"I'm heading out," popped up in the window on my computer.
"Out?" I typed.
" 'Out' ," he replied.
For a moment I forget how to breathe.
This day had already been a difficult one. Difficult in the normal way for the mother of a 6-month-old who is proving to be a difficult teether and difficult in the not so normal way for a mother of a child who seems to have just figured out that his daddy is not here.
The laptop wobbles on the bed as Logan struggles to climb up onto the mattress. I move Eli into a one arm grip as I help Logan's little legs make it to the top. I see why it had been so difficult for him to make it up on his own; the webcam is in his tiny hands.
"See daddy, please," he asks.
Skype has only worked once for us so far this deployment and not very well. The best thing about it was that Logan got to talk to him - even if for a brief period of time and with many, many delays.
"Please," he asks again in a way that makes his little voice even higher pitched - truly pleading. "See daddy, pleeeeaaaase!" My body begins to fall to pieces. I feel the joints loosening and my lips shaking. My entire body is beginning to quiver. It seems as though my body may crumble. He keeps trying to put the camera in my hands, "Please, see daddy, please."
I point to the picture of the two of them above the bed hoping that image will suffice. "Daddy!!" he exclaims and points to another picture and does the same. I hide the camera under the pillow while he points to every picture of him. I say a quick prayer that this will work. It doesn't.
"Please," he continues now pointing to the computer screen. "Cheese!" he says to tell me he wants a picture, "Cheese, Daddy."
I had been relieved when Logan did not fight so hard when C left. The relationship the two of them have is amazing. I could not ask for a better father for my children. We both were expecting to have to pry Logan from him, removing his fingers from whatever material on C he could grip onto. We were blessed that that did not need to happen. There was too much going on for his two-year-old mind to really understand what was taking place. I truly am thankful that C did not have to go through that. But I thought today would come later. I thought it would take more time for him to come to that realization. But today, everytime someone opened the door to the house, he thought it was his daddy. His face would light up, the way it always does when C gets home from work, and then his smile would go.
"Daddy go?" he kept asking with his hands raised, shrugging his shoulders.
"He'll come back. He misses you," was all I could muster repeatedly as this continued throughout the day.

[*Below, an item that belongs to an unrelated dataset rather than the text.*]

in one snapshot of PET-MAD's zero-point and 300 K vibrations. The channel's edges are HSE06's at r²SCAN's lattice, with the valence edge raised as spin–orbit coupling raises r²SCAN's. The code is our DFT code, but for the channel's lattice and spin–orbit shift and the glass's ε∞, which are VASP's.", "check_against_measurements": {"summary": "This method failed its check, against internal photoemission from one group on 12 channels and photoemission from seven groups on silicon. Between channels, a change in the insulator's conduction edge over the channel's valence edge was 0.68 eV off (root mean square), where 0.5 was allowed and predicting no change gives 0.70. A change of insulator was 0.69 eV off for electrons, against 0.64, and 0.87 for holes, against 0.92. Without silica, both were about twice as far off as predicting no change. Against internal photoemission, the conduction edges of insulators other than silica lay 0.5 eV too low on silicon, on average, and 0.5 eV too high on germanium. Barriers for holes were 0.7 eV too high on average, and Al₂O₃'s and HfO₂'s on silicon 0.9 to 2.3 eV too high. Nine of the alloy channels weren't compared, SiGe among them. The channel's gap, which the barrier for electrons subtracts, is unchecked, as are the density, the permittivity and the bonds.", "properties": {}}, "caveats": ["The potential feels no long-range field, and it sets where the ions near the interface end up, and so the interface's dipole. Melting eight pairs again in r²SCAN moved their mean barriers by up to 0.7 eV, and the standard errors leave that out.", "A stack has a gap if r²SCAN gives it over 0.3 eV at its one k-point. The others are averaged in, and the mean is unsound if they are the majority.", "By our own rule, a cell is partly crystallised if its cations' strongest Bragg peak is over half a perfect crystal's. Glassy ones have 0.15 to 0.4 of it, and some lie between.", "The hybrid's gaps of these glasses can miss those of real films by about 2 eV either way. Silica's is 9.9 eV against a measured 8.9 (Afanas'ev and Stesmans, 2000)."], "against_photoemission": "This very pair wasn't compared. In the check's HfO₂ on Ge, the insulator's conduction edge over the channel's valence edge is 0.52 eV above one group's measured value, and the barrier for holes is within 0.1 eV of what follows from that group's gap of the insulator. This design may miss by another amount.", "this_stack": {"electron_barrier_ev": 3.118, "hole_barrier_ev": 3.221, "r2scan_gap_at_one_k_point_ev": 0.487}, "mean_of_all_stacks": {"electron_barrier_ev": 3.07, "hole_barrier_ev": 3.269, "percent_with_a_gap": 90.0}, "partly_crystallised": false, "strongest_bragg_peak_of_the_cations": 0.376, "mean_atom_of_the_channel_faces": {"bonds_to_insulator_anions": 2.0, "bonds_to_insulator_cations": 0.0, "bonds_along_the_face": 0.0, "share_with_under_four_bonds": 0.125}, "largest_force_left_ev_angstrom": 0.138, "quench_ps": 13.8, "structure_from_learned_potential": {"lattice_angstrom": [[11.361, 0.0, 0.0], [0.0, 11.361, 0.0], [0.0, 0.0, 33.472]], "sites_fractional": [["Ge", 0.0057, 0.0166, 0.4246], ["Ge", 0.2236, 0.213, 0.4129], ["Ge", 0.0048, 0.5027, 0.4243], ["Ge", 0.2088, 0.7191, 0.4179], ["Ge", 0.5301, 0.9761, 0.431], ["Ge", 0.7249, 0.2188, 0.4443], ["Ge", 0.5102, 0.5382, 0.4223], ["Ge", 0.7488, 0.7245, 0.4243], ["Ge", 0.1217, 0.375, 0.3796], ["Ge", 0.3878, 0.1002, 0.3858], ["Ge", 0.108, 0.8722, 0.3806], ["Ge", 0.3668, 0.6281, 0.3765], ["Ge", 0.6236, 0.3653, 0.3907], ["Ge", 0.8605, 0.1353, 0.3863], ["Ge", 0.6402, 0.8675, 0.3807], ["Ge", 0.8757, 0.6128, 0.3793], ["Ge", 0.9931, 0.2448, 0.3405], ["Ge", 0.2462, 0.9935, 0.341], ["Ge", 0.9918, 0.7462, 0.3382], ["Ge", 0.2495, 0.4956, 0.3374], ["Ge", 0.4982, 0.248, 0.3434], ["Ge", 0.7544, 0.0031, 0.3402], ["Ge", 0.5013, 0.7536, 0.3389], ["Ge", 0.7408, 0.4896, 0.3415], ["Ge", 0.125, 0.125, 0.297], ["Ge", 0.375, 0.375, 0.297], ["Ge", 0.125, 0.625, 0.297], ["Ge", 0.375, 0.875, 0.297], ["Ge", 0.625, 0.125, 0.297], ["Ge", 0.875, 0.375, 0.297], ["Ge", 0.625, 0.625, 0.297], ["Ge", 0.875, 0.875, 0.297], ["Ge", 0.0, 0.0, 0.2546], ["Ge", 0.25, 0.25, 0.2546], ["Ge", 0.0, 0.5, 0.2546], ["Ge", 0.25, 0.75, 0.2546], ["Ge", 0.5, 0.0, 0.2546], ["Ge", 0.75, 0.25, 0.2546], ["Ge", 0.5, 0.5, 0.2546], ["Ge", 0.75, 0.75, 0.2546], ["Ge", 0.125, 0.375, 0.2121], ["Ge", 0.375, 0.125, 0.2121], ["Ge", 0.125, 0.875, 0.2121], ["Ge", 0.375, 0.625, 0.2121], ["Ge", 0.625, 0.375, 0.2121], ["Ge", 0.875, 0.125, 0.2121], ["Ge", 0.625, 0.875, 0.2121], ["Ge", 0.875, 0.625, 0.2121], ["Ge", 0.0, 0.25, 0.1697], ["Ge", 0.25, 0.0, 0.1697], ["Ge", 0.0, 0.75, 0.1697], ["Ge", 0.25, 0.5, 0.1697], ["Ge", 0.5, 0.25, 0.1697], ["Ge", 0.75, 0.0, 0.1697], ["Ge", 0.5, 0.75, 0.1697], ["Ge", 0.75, 0.5, 0.1697], ["Ge", 0.125, 0.125, 0.1273], ["Ge", 0.375, 0.375, 0.1273], ["Ge", 0.125, 0.625, 0.1273], ["Ge", 0.375, 0.875, 0.1273], ["Ge", 0.625, 0.125, 0.1273], ["Ge", 0.875, 0.375, 0.1273], ["Ge", 0.625, 0.625, 0.1273], ["Ge", 0.875, 0.875, 0.1273], ["Ge", 0.9977, 0.0031, 0.0832], ["Ge", 0.2559, 0.2457, 0.0808], ["Ge", 0.0013, 0.495, 0.0829], ["Ge", 0.256, 0.7462, 0.0858], ["Ge", 0.4991, 0.0016, 0.0829], ["Ge", 0.7566, 0.2447, 0.0844], ["Ge", 0.5079, 0.4893, 0.0838], ["Ge", 0.7518, 0.754, 0.0846], ["Ge", 0.1243, 0.3651, 0.0369], ["Ge", 0.3894, 0.1285, 0.0343], ["Ge", 0.1429, 0.8835, 0.045], ["Ge", 0.3813, 0.6179, 0.0446], ["Ge", 0.6461, 0.3783, 0.0405], ["Ge", 0.9014, 0.1502, 0.0392], ["Ge", 0.6378, 0.8869, 0.0417], ["Ge", 0.8824, 0.6335, 0.0434], ["Ge", 0.0954, 0.2302, 0.9768], ["Ge", 0.2786, 0.9712, 0.9941], ["Ge", 0.0372, 0.7446, 0.0039], ["Ge", 0.2373, 0.5213, 0.9993], ["Ge", 0.5391, 0.2423, 0.9929], ["Ge", 0.7529, 0.0352, 0.0009], ["Ge", 0.4985, 0.7576, 0.0056], ["Ge", 0.7576, 0.5308, 0.9938], ["O", 0.5847, 0.5713, 0.6205], ["Hf", 0.6236, 0.7626, 0.7399], ["O", 0.0317, 0.9803, 0.7596], ["O", 0.192, 0.8783, 0.5611], ["O", 0.5975, 0.0748, 0.6541], ["O", 0.6156, 0.0984, 0.4463], ["Hf", 0.8671, 0.6697, 0.6918], ["Hf", 0.3435, 0.2926, 0.7551], ["O", 0.0541, 0.5269, 0.771], ["O", 0.9429, 0.7677, 0.6504], ["O", 0.2765, 0.7057, 0.8971], ["O", 0.4837, 0.0086, 0.7861], ["O", 0.0483, 0.7489, 0.523], ["O", 0.6199, 0.6434, 0.4366], ["O", 0.0477, 0.443, 0.9284], ["O", 0.9585, 0.2568, 0.9476], ["Hf", 0.9, 0.8532, 0.5117], ["O", 0.4472, 0.7504, 0.7514], ["O", 0.6449, 0.13, 0.9739], ["Hf", 0.3872, 0.6054, 0.8565], ["O", 0.4521, 0.2809, 0.8691], ["Hf", 0.6423, 0.4687, 0.7923], ["O", 0.6582, 0.9757, 0.8526], ["O", 0.4288, 0.6027, 0.6916], ["Hf", 0.6033, 0.5978, 0.9196], ["O", 0.8055, 0.7042, 0.748], ["O", 0.7352, 0.6332, 0.8803], ["O", 0.7622, 0.6715, 0.9626], ["O", 0.4677, 0.1856, 0.7259],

He threw the tantrum of his life tonight, ending with him breaking the childlock on his doorknob off. And when he did that, he calmed down. He needed to get it out. He was confused and angry and he needed to show those emotions, to process them as best as he could. He needed to do what we all need to do at some (or many) point(s) in this process.
To see your child hurt is the worst pain in the world. To know that there is one thing that they want so badly, that they are right to want, and that it cannot be given to them burns in the deepest way. I hated it. I hated today.
But through all of that, I never broke. My body weakened as my heart ached but I never cried. I never felt worry. I know my son and I know he will get through this. I know me and I know that I will get through this. As much as it pained me to see his frustration and sadness, it was not until I saw that one short, three letter word on my computer screen that I finally cried.
I have not cried since he left. In front of him, I cried barely, for a brief moment only when he kissed my forehead. When I hit the car, I let it go. I allowed the sadness and the fear to come forth with the greatest force and when it was done I did not cry again.
"Out." he had typed - with the period. Definitively.
With that word, this year had begun.
"A soldier doesn't fight because he hates what is in front of him. A soldier fights because he loves what he left behind." - unknown
"God is our refuge and strength. He will protect us and make us strong" (ps 46:1). For those who will fly today, for those who are there now, and for those who will soon join the fight, Lord, shield them from all evil, strengthen their hearts, and bring them home safely.